Reputation: 6093
I have problems in finding a proper similarity measure for clustering. I have around 3000 arrays of sets, where each set contains features of certain domain (e.g., number, color, days, alphabets, etc). I'll explain my problem with an example.
Lets assume i have only 2 arrays(a1 & a2) and I want to find the similarity between them. each array contains 4 sets (in my actual problem there are 250 sets (domains) per array) and a set can be empty.
a1: {a,b}, {1,4,6}, {mon, tue, wed}, {red, blue,green}
a2: {b,c}, {2,4,6}, {}, {blue, black}
I have come with a similarity measure using Jaccard index (denoted as J):
sim(a1,a2) = [J(a1[0], a2[0]) + J(a1[1], a2[1]) + ... + J(a1[3], a2[3])]/4
note:I divide by total number of sets (in the above example 4) to keep the similarity between 0 and 1.
Is this a proper similarity measure and are there any flaws in this approach
. I am applying Jaccard index for each set separately because I want compare the similarity between related domains(i.e. color with color, etc...)
I am not aware of any other proper similarity measure for my problem.
Further, can I use this similarity measure for clustering purpose?
Upvotes: 0
Views: 613
Reputation: 77454
This should work for most clustering algorithms. Don't use k-means - it can handle numeric vector spaces only. But you have a vector-of-sets type of data.

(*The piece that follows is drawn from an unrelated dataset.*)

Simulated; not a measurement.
{"formula": "Th3As2N2", "space_group": "C2/m", "property": "effective masses", "method": {"name": "r²SCAN without spin–orbit coupling or phonons, as the bare bands' conductivity masses, averaged over each edge's carriers at 300 K", "program": "The DFT code and BoltzTraP2 26.3.1", "known_error": "We have no test on the bands of thorium, whose masses depend strongly on the functional."}, "notes": ["A carrier's mass is the harmonic mean over directions.", "The distance to the next band is the least at one k-point, among the states within 0.1 eV of the edge.", "In reality an actinide's 5f bands are much changed by spin–orbit coupling and by correlation, which are left out, so the figures for any edge that is made of them are only a rough guide.", "Coordinates of k are in the reciprocal axes of the conventional cell."], "structure": {"cell": {"a": 12.738, "b": 4.053, "c": 7.254, "beta": 122.36}, "sites": [["Th", "2a", 0, 0, 0], ["Th", "4i", 0.1921, 0, 0.746], ["As", "4i", 0.431, 0, 0.6554], ["N", "4i", 0.2048, 0, 0.0841]], "relaxed_in": "r²SCAN", "starting_structure": "a calculated one from the Alexandria database"}, "values": {"electron_mass_mₑ": 0.36, "electron_masses_by_direction_mₑ": {"along b": 0.21, "along c": 0.32, "normal to the bc plane": 2.3}, "electron_density_of_states_mass_mₑ": 0.51, "effective_density_of_conduction_states_at_300_K_per_cm3": 9.2e+18, "conduction_bottom_at": "zone-boundary point k = (1, 0, 0)", "distance_to_the_next_conduction_band_eV": 1.08, "hole_mass_mₑ": 0.55, "hole_masses_by_direction_mₑ": {"at 8° from c": 0.33, "along b": 0.66, "at 8° from the normal to the bc plane": 1.1}, "hole_density_of_states_mass_mₑ": 1.0, "effective_density_of_valence_states_at_300_K_per_cm3": 2.5e+19, "valence_top_at": "near k = (0, 0.14, 0)", "distance_to_the_next_valence_band_eV": 0.15}, "ground_state": {"method": "r²SCAN", "program": "dft", "energy_above_hull_meV_per_atom": 0, "magnetic_order": "none"}, "notes_on_the_results": {"notes": ["The remaining notes are on the crystal's structure and ground state.", "At its size, the gap in r²SCAN is typically 20 to 40% too narrow, by our tests, and can be under half the real one."]}, "run_times": {"this_property": ["r²SCAN single point with band energies, 2 runs (7 atoms, 144 k-points): 18 s (bands at 94 k-points) and 19 s (bands at 1 k-point) on 4 vCPUs (Intel Xeon).", "r²SCAN single point with band energies, 4 runs (7 atoms, 144 k-points): from 7 s (bands at 288 k-points) to 13 s (bands at 320 k-points) on 16 vCPUs, summing to 35 s.", "BoltzTraP2, band interpolation and Boltzmann transport (7 atoms, 3 bands, 591 irreducible k-points): 5 s on 4 vCPUs (AMD EPYC).", "Together these used 12 vCPU-minutes."]}}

You may want to use a different mean than the arithmetic average for combining the four Jaccard measures. Try the harmonic or geometric means. See, the average over 250 values will likely be somewhere close to 0.5 all the time, so you need a mean that is more "aggressive".
So the plan sounds good. Just try it, implement this similarity and plug it into various clustering algorithm and see if they find something. I like OPTICS for exploring data and distance functions, as the OPTICS plot can be very indicative whether (or not!) there is something to be found based on the distance function. If the plot is too flat, there just is not much to be found, it is like a representative sample of the distances in the data set...
I use ELKI, and they even have a tutorial on adding custom distance functions: http://elki.dbs.ifi.lmu.de/wiki/Tutorial/DistanceFunctions although you can probably just compute the distances with whatever tool you like and write them to a similarity matrix. At 3000 objects this will remain very manageable, 4200000 doubles is just a few MB.
Upvotes: 1